The Harvard Business Review Article, “The Strategic Value of APIs” says, “…there are multiple ways APIs can generate growth for companies. While many may see APIs as just a technical concept, they clearly overlook the rising strategic significance of APIs. Particularly with the internet of things bringing digitization to all kinds of products and services, the influence of APIs is growing far beyond technology firms. All CEOs may soon need to
find ways to align APIs with their growth strategies.”

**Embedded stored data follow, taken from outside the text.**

DFT results

## ordered ZrS₀.₅Se₁.₅ (Cm), two-dimensional (2D) nanosheet, 3-layer
r2SCAN+D3(BJ) results
hole mass (harmonic mean over directions): 0.219 m_e

## ordered SnS₀.₅Se₁.₅ (P2₁/m)
PBEsol+D3(BJ) results
remark: doubtful
hole mass (harmonic mean over directions): 0.551 m_e

## ordered In₀.₅Ga₀.₅Se₀.₅Te₀.₅ (Cm), two-dimensional (2D) nanosheet, 2-layer
GLLB-SC results
hole mass (harmonic mean over directions): 1.699 m_e

## CdInGaSe4 (I-4)
revPBE results
hole mass (harmonic mean over directions): 0.340 m_e
shear modulus (Hill average): 15.22 GPa
Young's modulus (Hill average): 38.51 GPa
elastic constant C11: 39.06 GPa
elastic constant C12: 21.94 GPa
elastic constant C13: 20.62 GPa

## GaAlSeS₂ (Cm)
DFT (PBEsol) results
remark: doubtful
hole mass (harmonic mean over directions): 0.870 m_e

## ordered Sn₀.₁Ge₀.₁Si₀.₈C (P1)
DFT (PBE) results
remark: doubtful
hole mass (harmonic mean over directions): 0.519 m_e

## ordered Sb₂Se₁.₅Te₁.₅ (C2/m), two-dimensional (2D) nanosheet, 2-layer
PBE+D3(BJ) results
hole mass (harmonic mean over directions): 0.245 m_e

## In2AsO5 (P-1)
DFT (PBE) results
remark: doubtful
hole mass (harmonic mean over directions): 1.877 m_e

## Rb₃Ge₃Br₂ClI₆ (Cm)
DFT-LDA results
hole mass (harmonic mean over directions): 0.065 m_e

## YAlSc₄In₂N₈ (C2/m)
TPSS results
hole mass (harmonic mean over directions): 0.476 m_e

## ordered Ga₀.₈Al₀.₂P (Imm2)
DFT (PBE) results
hole mass (harmonic mean over directions): 0.230 m_e

## Sb₂S₃ (P3̄m1)
rev-vdW-DF2 results
hole mass (harmonic mean over directions): 0.642 m_e

## ordered GaAl₀.₅In₀.₅O₃ (R3)
DFT (PBEsol) results
hole mass (harmonic mean over directions): 1.682 m_e
shear modulus (Hill average): 93.32 GPa
Young's modulus (Hill average): 242.6 GPa
highest zone-centre vibration of the computed cell: 669.9 cm⁻¹
energy of mixing from GaAlO3 and GaInO3 in the R32 structure: 3.619 meV/atom
Poisson's ratio (Hill average): 0.300

## ordered Sn₀.₂₅Ge₀.₂₅Si₀.₅O₂ (Pm)
PBEsol+D3(BJ) results
hole mass (harmonic mean over directions): 1.548 m_e

## ordered Al₁.₅In₀.₅BN₃ (P1)
PBE+D3(BJ) results
hole mass (harmonic mean over directions): 0.930 m_e

## Lu₂InSbO₆ (R3)
DFT (PBEsol) results
hole mass (harmonic mean over directions): 2.236 m_e
shear modulus (Hill average): 50.44 GPa
Young's modulus (Hill average): 134.7 GPa
highest zone-centre vibration of the computed cell: 597.7 cm⁻¹
energy of mixing from LuSbO3 and LuInO3 in the R-3 structure: 39.68 meV/atom
Poisson's ratio (Hill average): 0.335

## ScAgP₂S₆ (P3̄1c), two-dimensional (2D) nanosheet, 2-layer
rev-vdW-DF2 results
remark: doubtful
hole mass (harmonic mean over directions): 2.329 m_e

## BiAs2SbSe3Te3, sheet
DFT (PBEsol) results
hole mass (harmonic mean over directions): 0.353 m_e
energy of mixing from Bi3SbSe3Te3 and As3SbSe3Te3 as such sheets: 6.214 meV/atom

## ScTaO₄ (P2₁)
DFT (PBE) results
remark: doubtful
hole mass (harmonic mean over directions): 2.875 m_e

## ordered Mg₀.₇₅Zn₀.₂₅Cl₂ (P1)
DFT (PBEsol) results
remark: doubtful
hole mass (harmonic mean over directions): 1.867 m_e

## Ge2HfSiN4O2 (P1)
DFT (PBEsol) results
hole mass (harmonic mean over directions): 3.609 m_e

## Sn3SiC4 (P-43m)
DFT-LDA results
hole mass (harmonic mean over directions): 0.495 m_e
shear modulus (Hill average): 119.5 GPa
Young's modulus (Hill average): 288.5 GPa
highest zone-centre vibration of the computed cell: 703.2 cm⁻¹
energy of mixing from SiC and SnC in the F-43m structure: 60.73 meV/atom
Poisson's ratio (Hill average): 0.207

## InTeI (P2₁/c)
r2SCAN+D3(BJ) results
hole mass (harmonic mean over directions): 0.585 m_e

## K2HN (R3m)
DFT (PBE) results
remark: doubtful
hole mass (harmonic mean over directions): 3.301 m_e

## MoSSe (P6₃mc), two-dimensional (2D) nanosheet, 2-layer
PBE+D3(BJ) results
hole mass (harmonic mean over directions): 1.149 m_e

## r-BN (R3m)
r2SCAN+rVV10 results
hole mass (harmonic mean over directions): 0.940 m_e

## RbKPtCl6 (F-43m)
DFT (PBEsol) results
hole mass (harmonic mean over directions): 2.457 m_e
shear modulus (Hill average): 8.23 GPa
Young's modulus (Hill average): 20.86 GPa
highest zone-centre vibration of the computed cell: 342.3 cm⁻¹
energy of mixing from K2PtCl6 and Rb2PtCl6 in the Fm-3m structure: 0.833 meV/atom
Poisson's ratio (Hill average): 0.267

## SnGe₂Si₂₁ (Cm)
DFT (PBEsol) results
remark: doubtful: the gap is so narrow that the bands may be inverted
hole mass (harmonic mean over directions): 0.241 m_e

## ordered Sn₀.₇₅Si₀.₂₅O₂ (C2)
DFT (PBE) results
remark: doubtful
hole mass (harmonic mean over directions): 6.438 m_e

## alpha-cristobalite GeO₂
DFT (PBE) results
hole mass (harmonic mean over directions): 2.955 m_e

## ordered Hf₀.₅Zr₀.₅SnO₄ (P222)
vdW-DF results
remark: doubtful
hole mass (harmonic mean over directions): 1.706 m_e

## ordered WSe₁.₇₅S₀.₂₅ (R3m)
DFT-LDA results
hole mass (harmonic mean over directions): 0.835 m_e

The three major trends of social, mobile, and cloud are greatly impacting how businesses and customers connect and engage with their customers and employees. APIs are a foundational technology that enables companies to participate in the digital economy. APIs open up the potential for the creation of entirely new businesses models or the establishment of new primary channels for products and services. The ecosystem created by connected enterprises, customers and suppliers via APIs have an economic effect – The API Economy.
Providing programmable access to systems and data can provide strategic and economic value. For example, the APIs provided by Amazon, eBay and Facebook are the primary means for paying customers to access their platforms. Like these born-on-the-web companies many traditional companies are looking to provide systems as platforms and offer information and services via APIs. These platforms require a modern architecture as well as a business strategy to monetize APIs.

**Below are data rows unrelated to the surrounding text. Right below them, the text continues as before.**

Computed values

Calculations on BiSI in P3m1 with HSE06+D3 yield a V/N of 33.4 Å^3/atom. Experimentally, BiSI (Pnma) has a volume of 29.62 Å³/atom (diffraction).

With PET-MAD-S 1.6 (machine-learned potential), we obtain for B1 ScN (uniaxial [111] strain of +3%) (remark: without LO-TO splitting) a maximum zone-center phonon frequency (no LO-TO splitting) of 343 1/cm. As measured, ScN (Fm-3m) has a highest zone-centre phonon of 340.7 cm⁻¹ (film, spectroscopic ellipsometry).

With HSE06, we obtain for NbSi in Fm-3m (remark: doubtful: it includes the strain energy of another functional's geometry) a heat of formation of -0.27 eV atom⁻¹.

Calculations on AlInSSe2 in Cc with r²SCAN+D3(BJ) yield a low-frequency dielectric constant of 9.6.

Calculations on Sc3Au2Rh in P4/mmm with PBEsol yield a C33 of 176.9 GPa, a C44 of 49.52 GPa, a direction-averaged ωp of 5.518 eV, a basal-plane Drude plasma energy ħω_p of 5.915 eV, an unscreened plasma frequency along c of 4.621 eV and a ρ × λ (directional average) of 9.331 10⁻¹⁶ Ω m².

With vdW-DF-cx, we obtain for Cd2Mg2STe2Se in Amm2 a V/N of 30.1 Å^3/atom.

With r2SCAN, we obtain for ZrRuRh2B in P4/mmm a heat of formation of -0.70 eV atom⁻¹.

With r2SCAN, we obtain for BaScZn2Ge2 in P-3m1 a V/N of 22.1 Å^3/atom.

Calculations on SiGe in P-4m2 (+1% uniaxial strain along [100]) with MACE-MPA-0 (machine-learned potential) yield a V/N of 21.8 Å^3/atom.

Calculations on BaCaIrGa in R3m with r2SCAN yield a bulk resistivity at room temperature of 93.3 μΩ·cm.

Calculations on Ba4Mg3ZnGe4 in I-42m with PBEsol yield a N(E) within ~0.4 eV of EF of 0.195 states/eV per atom, a G_VRH of 24.26 GPa, a VRH-averaged elastic modulus E of 59.32 GPa, an ω_max(Γ) of the simulation cell of 263.3 1/cm, an enthalpy of mixing ΔH_mix from the P4/nmm end members BaMgGe and BaZnGe of 8.653 meV atom⁻¹ and a polycrystalline Poisson's ratio ν (Hill average) of 0.223.

With WC, we obtain for PbAg2S2 in P-3m1 a calculated band-gap energy of 0.24 eV.

Calculations on InB3As4 in R3m (under 10 GPa) with r2SCAN yield a lowest zone-center optical phonon frequency (negative if imaginary) of 27.73 1/cm.

With MGGAC, we obtain for BaFeRuO6 in P312 a calculated band-gap energy of 0.27 eV.

With HSE06, we obtain for CsLiMgS2 in C2/m an a of 13.38 Å, a b of 4.140 Å, a lattice parameter c of 10.43 Å, a crystallographic density Dx of 3.012 g/cm3, a mean NN distance of 2.659 Å and a lattice angle β of the conventional cell of 119.4 °.

With OFR2, we obtain for ZrSn3Se8 in P2/m (remark: doubtful: it includes the strain energy of another functional's geometry) a heat of formation of -0.59 eV atom⁻¹.

Calculations on BaAuSi in P63/mmc with PBEsol yield a C33 of 83.70 GPa, a C44 of 23.58 GPa, a direction-averaged ωp of 4.579 eV, a basal-plane Drude plasma energy ħω_p of 5.443 eV, an unscreened plasma frequency along c of 1.911 eV and a ρ × λ (directional average) of 14.83 10⁻¹⁶ Ω m².

With LDA, we obtain for Ba2TeI2 in R-3m a calculated band-gap energy of 2.47 eV.

With r²SCAN+rVV10, we obtain for In3AlN4 in R3m (remark: doubtful: it includes the strain energy of another functional's geometry) a heat of formation of -0.46 eV atom⁻¹.

With HSE06, we obtain for D022 TaNi3 (ε_biax = -3.6% in the (001) plane) a calculated band-gap energy of 0.00 eV.

Calculations on CuSiAsS in R3m with LDA (remark: doubtful: the gap is so narrow that the bands may be inverted) yield a hole conductivity effective mass (directional harmonic mean) of 0.308 m_0.

Calculations on InGa5Sb3As3 in P3m1 with PBEsol yield a G_VRH of 31.71 GPa, a VRH-averaged elastic modulus E of 80.10 GPa, a C11 of 101.9 GPa, a C12 of 38.37 GPa, a C13 of 25.59 GPa and a C33 of 124.5 GPa.

With LDA, we obtain for NaAlSe2 in I-42d a hole conductivity effective mass (directional harmonic mean) of 0.540 m_0.

Calculations on Ir2Si3 in P-3m1 with PBEsol yield a N(E) within ~0.2 eV of EF of 0.230 states/eV per atom, a G_VRH of 65.92 GPa, a VRH-averaged elastic modulus E of 180.0 GPa, a C11 of 304.2 GPa, a C12 of 194.4 GPa and a C13 of 170.5 GPa.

Many IT organizations face challenges developing an Agile API program that is responsive to business needs. Within the IT portfolio there are large back-office systems and an increasing number of customer facing applications that reflect customer experience with the corporate brand. The former systems are complex and difficult to change requiring a long release schedules (e.g. an ERP upgrade cycle), while the latter customer facing applications must change rapidly in response to competitive threats and customer demands. So we need fast-changing systems that are integrated with the slow-moving systems in such a way as to not become a barrier to change.
Modern applications are built with services in mind. Many application software vendors have embraced Service-Oriented Architecture (SOA) and have exposed services to application data and functions. APIs are common service integration points between private and public services providing a means support a diverse developer community. However, the seemly simple integration of applications using APIs can grow out of control without the proper strategy and governance.
API consistency and governance are critical to an Agile API program. To successfully develop an API ecosystem the developer’s user experience must remain consistent. API management tools provide a developer portal to onboard development partners and help them build, test and manage their apps. These tools can also mediate legacy services and provide integrations to support APIs connectivity, security and management – e.g. versioning, throttling and metering.
APIs cannot be allowed to grow out of control to support the increasing number of mobile apps creating a point-to-point accidental architecture with inconsistent essential features such as security. SOA, API design and management become critical to achieving the goal of monetizing APIs. API management tools provide a policy enforcement point for API governance ensuring architecture consistency and a dashboard to manage their usage.
SOA abstracts slow-changing systems (like an ERP) from fast-changing systems (like mobile apps) providing coarse-grained services for legacy systems that underlie a façade of fine-grained APIs that are purpose build and can be quickly exposed to the developer ecosystem. For example, a coarse-grained order service supported by an ERP system can support many APIs such as order – list, create, delete, update, approve and pay.
If IT creates point-to-point APIs for the sake of expediency for every new app, history will repeat itself with a new spaghetti diagram of interfaces that will be become cumbersome and expensive to maintain in the long run. We can easily predict that the complexity of change management and testing a spaghetti architecture will become the antithesis of agility.